The bright side of Europe’s (relative) decline
All the talk of Europe’s decline that I was bombarded with as I began to report on the EU had a corollary that was surely worth celebrating: the rise of other parts of the world that had long been deprived and marginalized. If Europe were no longer as economically or strategically dominant in the world because other nations had begun to climb the pot-holed path to greater wealth and clout, it was surely something that even Europeans should find it in themselves to welcome.

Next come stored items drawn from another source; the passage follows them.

# ML estimates

Sr0.5Ca0.5SnO3/BaTiO3 on YGa0.75Lu0.25O3(001) by an ML model of a dielectric-dependent hybrid + SOC (remark: this method failed a lab check) => ΔEc (BaTiO3 relative to Sr0.5Ca0.5SnO3) -0.72 eV
junction between LaScO3 and YGaO3 on a (001) K0.5Ag0.5TaO3 substrate by an ML model of a dielectric-dependent hybrid + SOC (remark: this method failed a lab check) => ΔEc (YGaO3 relative to LaScO3) -0.61 eV
La0.5Bi0.5InO3/LaAl0.5Sc0.5O3 on KTa0.5Nb0.5O3(001) by an ML model of a dielectric-dependent hybrid + SOC (remark: this method failed a lab check) => ΔEc (LaAl0.5Sc0.5O3 relative to La0.5Bi0.5InO3) 1.43 eV
LaLuO3/BaTiO3 on BaSnO3(001) by an ML model of a dielectric-dependent hybrid + SOC (remark: this method failed a lab check) => ΔEc (BaTiO3 relative to LaLuO3) -3.57 eV
junction between LaScO3 and YIn0.5Sc0.5O3 on a (001) PbZr0.75Ti0.25O3 substrate by an ML model of a dielectric-dependent hybrid + SOC (remark: this method failed a lab check) => ΔEc (YSc0.5In0.5O3 relative to LaScO3) 0.03 eV
junction between Ba0.5Ca0.5Hf0.25Sn0.75O3 and LaIn0.75Al0.25O3 on a (001) KSbO3 substrate by an ML model of a dielectric-dependent hybrid + SOC (remark: this method failed a lab check) => ΔEc (LaAl0.25In0.75O3 relative to Ba0.5Ca0.5Hf0.25Sn0.75O3) 0.94 eV
junction between β-Ga0.75Al1.25O3 and β-Al0.5In0.25Ga1.25O3 on a (001) β-Ga2O3 substrate by an ML model of a dielectric-dependent hybrid + SOC (remark: this method failed a lab check) => ΔEc (β-Al0.5In0.25Ga1.25O3 relative to β-Al1.25Ga0.75O3) -0.91 eV
CaSnO3/Ba0.5Sr0.5Sn0.25Ti0.75O3 on BiScO3(001) by an ML model of a dielectric-dependent hybrid + SOC (remark: this method failed a lab check) => ΔEc (Ba0.5Sr0.5Sn0.25Ti0.75O3 relative to CaSnO3) -0.36 eV
β-Al0.75In0.5Ga0.75O3/β-AlIn0.5Ga0.5O3 on β-In0.5Ga1.5O3(001) by an ML model of a dielectric-dependent hybrid + SOC (remark: this method failed a lab check) => ΔEc (β-AlIn0.5Ga0.5O3 relative to β-Al0.75In0.5Ga0.75O3) 0.07 eV
La0.5Bi0.5Al0.25Sc0.75O3/BaTi0.75Ge0.25O3 on Sr0.5Pb0.5SnO3(001) by an ML model of a dielectric-dependent hybrid + SOC (remark: this method failed a lab check) => ΔEc (BaTi0.75Ge0.25O3 relative to La0.5Bi0.5Al0.25Sc0.75O3) -1.15 eV
BaZr0.5Ti0.5O3/NaNbO3 on La0.5Y0.5ScO3(001) by an ML model of a dielectric-dependent hybrid + SOC (remark: this method failed a lab check) => ΔEc (NaNbO3 relative to BaZr0.5Ti0.5O3) -0.84 eV
junction between Pb0.5Ba0.5HfO3 and Ba0.5Pb0.5Sn0.25Ti0.75O3 on a (001) LSAT substrate by an ML model of a dielectric-dependent hybrid + SOC (remark: this method failed a lab check) => ΔEc (Ba0.5Pb0.5Sn0.25Ti0.75O3 relative to Ba0.5Pb0.5HfO3) -1.02 eV
junction between SrSnO3 and YScO3 on a (001) SrHfO3 substrate by an ML model of a dielectric-dependent hybrid + SOC (remark: this method failed a lab check) => ΔEc (YScO3 relative to SrSnO3) 2.96 eV
junction between β-Ga1.5Al0.5O3 and β-Ga0.75Al1.25O3 on a (010) β-Al0.25In0.5Ga1.25O3 substrate by an ML model of a dielectric-dependent hybrid + SOC (remark: this method failed a lab check) => ΔEc (β-Al1.25Ga0.75O3 relative to β-Al0.5Ga1.5O3) 0.75 eV
Ba0.5Pb0.5Hf0.5Ti0.5O3/BaHf0.5Sn0.5O3 on BaHf0.5Ti0.5O3(001) by an ML model of a dielectric-dependent hybrid + SOC (remark: this method failed a lab check) => ΔEc (BaHf0.5Sn0.5O3 relative to Ba0.5Pb0.5Hf0.5Ti0.5O3) 2.24 eV
BaTiO3/PbSnO3 on SrGeO3(001) by an ML model of a dielectric-dependent hybrid + SOC (remark: this method failed a lab check) => ΔEc (PbSnO3 relative to BaTiO3) 0.24 eV
junction between Y0.5La0.5ScO3 and Sr0.5Ca0.5Zr0.75Ti0.25O3 on a (001) KTaO3 substrate by an ML model of a dielectric-dependent hybrid + SOC (remark: this method failed a lab check) => ΔEc (Sr0.5Ca0.5Zr0.75Ti0.25O3 relative to La0.5Y0.5ScO3) -1.80 eV
junction between SrSnO3 and LaSc0.75Al0.25O3 on a (001) NdScO3 substrate by an ML model of a dielectric-dependent hybrid + SOC (remark: this method failed a lab check) => ΔEc (LaAl0.25Sc0.75O3 relative to SrSnO3) 2.55 eV
junction between LaGaO3 and BaZrO3 on a (001) LaInO3 substrate by an ML model of a dielectric-dependent hybrid + SOC (remark: this method failed a lab check) => ΔEc (BaZrO3 relative to LaGaO3) -0.16 eV
junction between Pb0.5Sr0.5HfO3 and BiGaO3 on a (001) LaScO3 substrate by an ML model of a dielectric-dependent hybrid + SOC (remark: this method failed a lab check) => ΔEc (BiGaO3 relative to Sr0.5Pb0.5HfO3) -1.16 eV
β-Al1.5Ga0.5O3/β-AlGaO3 on β-In0.25Ga1.75O3(010) by an ML model of a dielectric-dependent hybrid + SOC (remark: this method failed a lab check) => ΔEc (β-AlGaO3 relative to β-Al1.5Ga0.5O3) -0.37 eV
BiScO3/BaGeO3 on KTaO3(001) by an ML model of a dielectric-dependent hybrid + SOC (remark: this method failed a lab check) => ΔEc (BaGeO3 relative to BiScO3) -2.53 eV
junction between Sr0.5Ba0.5ZrO3 and Y0.5La0.5LuO3 on a (001) Sr0.5Pb0.5TiO3 substrate by an ML model of a dielectric-dependent hybrid + SOC (remark: this method failed a lab check) => ΔEc (La0.5Y0.5LuO3 relative to Ba0.5Sr0.5ZrO3) 2.00 eV
junction between PbTi0.5Sn0.5O3 and KTaO3 on a (001) KTa0.5Sb0.5O3 substrate by an ML model of a dielectric-dependent hybrid + SOC (remark: this method failed a lab check) => ΔEc (KTaO3 relative to PbSn0.5Ti0.5O3) -0.29 eV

If Europeans had to work somewhat harder for their money, resulting in a modest levelling out of global inequalities, surely this was only in keeping with the values that Europe claimed to espouse and wanted to universalize: those of solidarity and social justice. Perhaps, I wrote, tongue only lightly in cheek, in a piece titled “Celebrating the Decline of Europe”, it was time for European policy makers to uncrease their furrowed brows and raise a toast to the great benefits to humankind at large, that Europe’s relative decline indicated.
As the economist Arvind Subramanian points out, despite the financial crisis that has plagued the rich countries of the West since 2008, the period of accelerated global economic growth that began in the mid-to-late 1990s has mostly survived. Prosperity in fact continues to spread across the globe at an unprecedented pace. The great “divergence”, whereby the living standards of a few countries in the West pulled ahead of most others following the industrial revolution, was finally being replaced by a “convergence”, with the rest of the world catching up with the standards of the developed world.
In the decade preceding the global crisis, some 80 countries in sub-Saharan Africa and Latin America as well as Asia began to converge towards developed- country living standards. Their growth exceeded that of the United States on average by nearly 3.25%. From a global perspective, the post- 2008 period remains a “golden age of global growth”.
In my first year in Brussels, I often found myself willing Europeans to see themselves as others perceived them. To me there was something glaringly wounded about a place which spent so much energy ensuring that foreign students are sent back home the moment their studies come to an end, or banning articles of clothing that cover the head, or ensuring that shops do not decide to hold sales at the wrong time of the year. I found it hard, too, to understand Europeans holding anti-immigrant sentiments in a region with shrinking demographics; or censuring India and China for their carbon emissions from heated rooms well-stocked with bottled water. Or why they so resented hard work.
A moment that remained with me long after I’d written it up for a newspaper article was when the boss of an Antwerp-based jewellery company had talked, eyes glowering and beard aquiver, about why Indians were getting the better of their European counterparts. He’d ascribed it to their relentless work ethic; to their willingness to stay open on weekends and “work 24 hours a day” if necessary. I’d never come across anyone spitting out the word “work” in a manner that transformed it into a term of abuse before.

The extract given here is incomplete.